Task brief
In one to three sentences, explain why the narrator of the text headed "out and about" finds "no easy answer" to whether Tana Mongeau and Jeff Wittek are dating.

*** Text for analysis ***

🌞   πŸŒ›

out and about

  • A brown sausage dog called Milo crosses the street, pulled sideways by gravity or inclination, then gallops into the gelato shop with a greeting for everyone.

  • The 199 stops at the lights beside Mole Hill, as we used to call it, opposite Warringah Road. Harbord Road veers off to the left, stretching into the distance, and in that distance a figure is running hard towards us through clusters of freshly-released high school students. The lights hold, the bus waits and the running figure powers closer, resolving into a white-shirted, black-skirted schoolgirl with bouncing backpack and a bottomless reserve of determination.

    She crosses the narrow lane with a glance to the right and stands beside us, champing, forced by the very same lights to wait when she needs to run. Then the bus is off again and so is she, running and running, glancing quickly as the bus draws level and pulls away. The stop is only just ahead and the driver must slow down and let her on but he doesn’t. He accelerates. The stop flashes past and we don’t even get a final glimpse of the running girl, or witness her reaction.

    What does it mean for her, missing this bus?

  • A woman stands on the corner with a thicket of curly hair blown backwards by the wind.

  • A little girl and a littler boy, with freshly painted faces, are about to pass by with their mother and grandmother when the little girl spots the gelato shop. She wheels around, bringing everyone to a halt, and makes her tragic pitch to the Supreme Authority.

    ‘Hungry?’ the mother replies as the grandmother turns away and laughs. ‘You can’t possibly be hungry. You had all that food an hour ago."

    They continue on, away from the gelato shop, and the little girl stamps her spotless white sandals on the footpath.

  • Three primary school girls and a smaller, younger schoolboy wait to cross from Many Wharf to the Corso. The middle girl leans forward on a post, as if beginning a ritual. The boy stands on tip-toes to whisper in her left ear, and stands back. A dark-haired girl leans in to whisper in her right ear, and she stands back. The boy starts walking, but returns because the lights haven’t changed.

    We’ll never know what was said.

  • Tall is the new black.

  • A young woman on the bus attends to her phone. She has long, brown, silky hair, a burgundy dress and pointy nails the colour of coagulating blood. Her screen slowly unfurls four things that ‘men shouldn’t be allowed to have’:

    lowercase letters
    blankets
    silverware
    running water

    With this undigested the phone moves on, demanding to know whether Tana Mongeau and Jeff Wittek are dating, but there’s just no easy answer to that: I don’t know who they are.

  • The all-stops bus. A grandmother frocked in green formality, hands in lap and handbag beneath them, feet together on the floor, glowers sidelong through slitty, disapproving eyes at a child who bounces, squeaks and shrills on the maternal lap.

    Many stops later it’s the child who looks sullen, holding one aggrieved hand to her drooping forehead and leaning on her grandmother for support.

  • Scowling beneath her black helmet on Spit Road, shaking her head, a lump of grumpy old woman tilts her motor scooter round the tail of a dithering people-mover.

*** End of Text for analysis ***
*** Information shown ***

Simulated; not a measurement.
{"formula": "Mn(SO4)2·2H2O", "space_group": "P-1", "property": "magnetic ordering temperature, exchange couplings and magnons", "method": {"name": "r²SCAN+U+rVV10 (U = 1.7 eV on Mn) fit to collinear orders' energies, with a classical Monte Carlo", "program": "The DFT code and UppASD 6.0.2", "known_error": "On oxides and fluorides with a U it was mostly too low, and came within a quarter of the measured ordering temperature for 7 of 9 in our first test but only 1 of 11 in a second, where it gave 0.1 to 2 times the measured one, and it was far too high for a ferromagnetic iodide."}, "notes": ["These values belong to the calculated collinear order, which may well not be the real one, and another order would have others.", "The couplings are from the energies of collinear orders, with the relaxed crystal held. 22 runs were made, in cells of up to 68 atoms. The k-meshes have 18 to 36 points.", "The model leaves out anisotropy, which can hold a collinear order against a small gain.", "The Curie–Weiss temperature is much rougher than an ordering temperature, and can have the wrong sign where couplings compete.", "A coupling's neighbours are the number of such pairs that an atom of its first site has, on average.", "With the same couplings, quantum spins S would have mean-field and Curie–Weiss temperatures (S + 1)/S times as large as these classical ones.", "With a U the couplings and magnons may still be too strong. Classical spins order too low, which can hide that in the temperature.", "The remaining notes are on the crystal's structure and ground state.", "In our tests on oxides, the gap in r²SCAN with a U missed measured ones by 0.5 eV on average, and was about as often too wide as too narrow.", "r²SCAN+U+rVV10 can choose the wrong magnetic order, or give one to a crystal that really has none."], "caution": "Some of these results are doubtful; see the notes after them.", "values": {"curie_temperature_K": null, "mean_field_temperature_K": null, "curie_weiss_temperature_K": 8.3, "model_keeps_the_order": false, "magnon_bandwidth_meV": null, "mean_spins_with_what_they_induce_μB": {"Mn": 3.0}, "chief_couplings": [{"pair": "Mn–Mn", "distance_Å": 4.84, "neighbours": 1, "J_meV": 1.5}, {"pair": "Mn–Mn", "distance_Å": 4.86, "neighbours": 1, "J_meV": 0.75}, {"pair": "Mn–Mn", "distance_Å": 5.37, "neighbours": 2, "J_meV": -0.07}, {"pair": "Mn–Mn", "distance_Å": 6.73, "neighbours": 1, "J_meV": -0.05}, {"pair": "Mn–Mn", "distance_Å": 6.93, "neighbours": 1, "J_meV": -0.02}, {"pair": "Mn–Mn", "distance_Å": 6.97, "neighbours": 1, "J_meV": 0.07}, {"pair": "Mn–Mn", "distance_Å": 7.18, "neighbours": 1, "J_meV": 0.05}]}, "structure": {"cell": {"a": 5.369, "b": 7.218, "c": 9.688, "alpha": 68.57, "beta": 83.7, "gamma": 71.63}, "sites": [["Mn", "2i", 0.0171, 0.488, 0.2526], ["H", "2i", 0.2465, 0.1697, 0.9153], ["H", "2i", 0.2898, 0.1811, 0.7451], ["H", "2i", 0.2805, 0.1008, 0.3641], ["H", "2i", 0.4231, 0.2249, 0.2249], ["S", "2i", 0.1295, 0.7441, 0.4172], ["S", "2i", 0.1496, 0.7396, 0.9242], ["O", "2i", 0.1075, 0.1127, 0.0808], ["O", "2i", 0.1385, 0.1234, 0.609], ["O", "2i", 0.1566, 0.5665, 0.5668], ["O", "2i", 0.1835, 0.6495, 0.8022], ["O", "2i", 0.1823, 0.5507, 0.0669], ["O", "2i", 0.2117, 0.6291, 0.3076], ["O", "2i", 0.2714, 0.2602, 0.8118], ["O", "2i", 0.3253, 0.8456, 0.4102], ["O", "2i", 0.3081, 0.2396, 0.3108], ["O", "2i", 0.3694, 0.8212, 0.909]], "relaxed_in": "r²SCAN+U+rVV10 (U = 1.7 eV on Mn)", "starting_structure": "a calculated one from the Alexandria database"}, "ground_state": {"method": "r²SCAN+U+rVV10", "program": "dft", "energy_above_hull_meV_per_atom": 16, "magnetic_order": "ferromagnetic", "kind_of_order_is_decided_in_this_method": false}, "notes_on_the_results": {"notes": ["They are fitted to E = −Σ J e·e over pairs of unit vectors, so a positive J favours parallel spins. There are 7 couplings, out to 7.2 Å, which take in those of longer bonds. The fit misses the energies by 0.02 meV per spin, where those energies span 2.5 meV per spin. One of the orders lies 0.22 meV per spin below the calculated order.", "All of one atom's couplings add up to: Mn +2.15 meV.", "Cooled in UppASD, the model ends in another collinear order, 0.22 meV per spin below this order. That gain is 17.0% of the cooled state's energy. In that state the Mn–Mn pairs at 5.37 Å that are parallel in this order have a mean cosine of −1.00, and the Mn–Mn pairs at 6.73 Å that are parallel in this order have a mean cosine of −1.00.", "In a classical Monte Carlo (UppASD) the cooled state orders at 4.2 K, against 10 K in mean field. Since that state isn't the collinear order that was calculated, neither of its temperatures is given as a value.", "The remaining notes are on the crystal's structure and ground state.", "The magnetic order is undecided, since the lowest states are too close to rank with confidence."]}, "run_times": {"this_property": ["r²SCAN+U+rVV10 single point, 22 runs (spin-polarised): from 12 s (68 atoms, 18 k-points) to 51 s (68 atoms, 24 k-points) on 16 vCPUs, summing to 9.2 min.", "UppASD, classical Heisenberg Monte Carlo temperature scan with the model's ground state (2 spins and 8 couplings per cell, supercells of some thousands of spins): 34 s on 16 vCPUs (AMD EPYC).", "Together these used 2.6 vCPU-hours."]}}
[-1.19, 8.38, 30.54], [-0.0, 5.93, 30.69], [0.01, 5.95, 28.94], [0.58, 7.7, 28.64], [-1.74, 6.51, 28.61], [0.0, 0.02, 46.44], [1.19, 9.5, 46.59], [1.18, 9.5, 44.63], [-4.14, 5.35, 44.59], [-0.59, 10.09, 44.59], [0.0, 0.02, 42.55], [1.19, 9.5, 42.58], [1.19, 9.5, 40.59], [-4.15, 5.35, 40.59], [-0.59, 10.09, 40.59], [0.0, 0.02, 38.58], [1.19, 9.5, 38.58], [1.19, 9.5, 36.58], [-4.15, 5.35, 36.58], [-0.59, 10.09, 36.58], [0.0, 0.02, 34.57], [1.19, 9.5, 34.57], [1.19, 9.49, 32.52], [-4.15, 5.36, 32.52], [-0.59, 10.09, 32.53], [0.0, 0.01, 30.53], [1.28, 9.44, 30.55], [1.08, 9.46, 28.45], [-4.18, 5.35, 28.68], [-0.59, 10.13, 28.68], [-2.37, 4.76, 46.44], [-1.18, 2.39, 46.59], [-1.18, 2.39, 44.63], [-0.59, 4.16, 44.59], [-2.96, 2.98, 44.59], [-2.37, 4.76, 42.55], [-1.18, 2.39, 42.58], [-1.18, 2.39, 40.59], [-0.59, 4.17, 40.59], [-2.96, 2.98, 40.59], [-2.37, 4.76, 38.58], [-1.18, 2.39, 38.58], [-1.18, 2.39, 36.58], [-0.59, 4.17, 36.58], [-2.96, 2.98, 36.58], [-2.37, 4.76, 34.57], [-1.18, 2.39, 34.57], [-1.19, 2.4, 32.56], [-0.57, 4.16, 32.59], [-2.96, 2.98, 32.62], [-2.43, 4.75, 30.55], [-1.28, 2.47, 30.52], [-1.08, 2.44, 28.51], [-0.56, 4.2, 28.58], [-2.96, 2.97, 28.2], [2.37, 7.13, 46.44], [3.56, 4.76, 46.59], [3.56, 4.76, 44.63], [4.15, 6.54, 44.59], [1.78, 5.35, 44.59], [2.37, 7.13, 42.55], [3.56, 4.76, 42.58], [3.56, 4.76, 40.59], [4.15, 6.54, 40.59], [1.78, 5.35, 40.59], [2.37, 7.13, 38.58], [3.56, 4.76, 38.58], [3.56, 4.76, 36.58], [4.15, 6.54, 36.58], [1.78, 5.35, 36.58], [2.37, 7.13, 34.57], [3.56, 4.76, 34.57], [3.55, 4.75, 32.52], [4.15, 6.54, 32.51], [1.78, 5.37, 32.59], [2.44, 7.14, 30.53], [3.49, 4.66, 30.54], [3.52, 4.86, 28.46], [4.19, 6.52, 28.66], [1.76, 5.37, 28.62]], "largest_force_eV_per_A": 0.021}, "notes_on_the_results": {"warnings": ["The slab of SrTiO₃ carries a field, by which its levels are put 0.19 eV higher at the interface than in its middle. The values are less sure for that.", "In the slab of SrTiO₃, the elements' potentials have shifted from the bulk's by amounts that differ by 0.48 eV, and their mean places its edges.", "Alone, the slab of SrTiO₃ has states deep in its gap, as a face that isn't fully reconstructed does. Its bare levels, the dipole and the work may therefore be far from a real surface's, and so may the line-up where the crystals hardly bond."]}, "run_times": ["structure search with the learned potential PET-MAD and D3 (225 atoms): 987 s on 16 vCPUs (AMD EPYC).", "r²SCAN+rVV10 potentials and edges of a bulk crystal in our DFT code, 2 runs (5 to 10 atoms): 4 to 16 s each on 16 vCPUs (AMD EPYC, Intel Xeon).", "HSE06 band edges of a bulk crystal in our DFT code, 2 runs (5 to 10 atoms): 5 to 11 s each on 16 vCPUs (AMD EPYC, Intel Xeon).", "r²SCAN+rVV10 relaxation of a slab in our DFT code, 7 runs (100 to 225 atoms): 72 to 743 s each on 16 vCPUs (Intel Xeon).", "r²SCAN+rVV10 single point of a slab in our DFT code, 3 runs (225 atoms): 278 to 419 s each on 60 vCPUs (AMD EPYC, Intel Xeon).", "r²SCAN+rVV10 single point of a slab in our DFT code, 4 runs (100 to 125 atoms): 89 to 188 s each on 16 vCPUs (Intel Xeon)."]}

*** End of Information shown ***

Written reply
The narrator does not know who Tana Mongeau and Jeff Wittek are, and so has no easy answer to whether they are dating.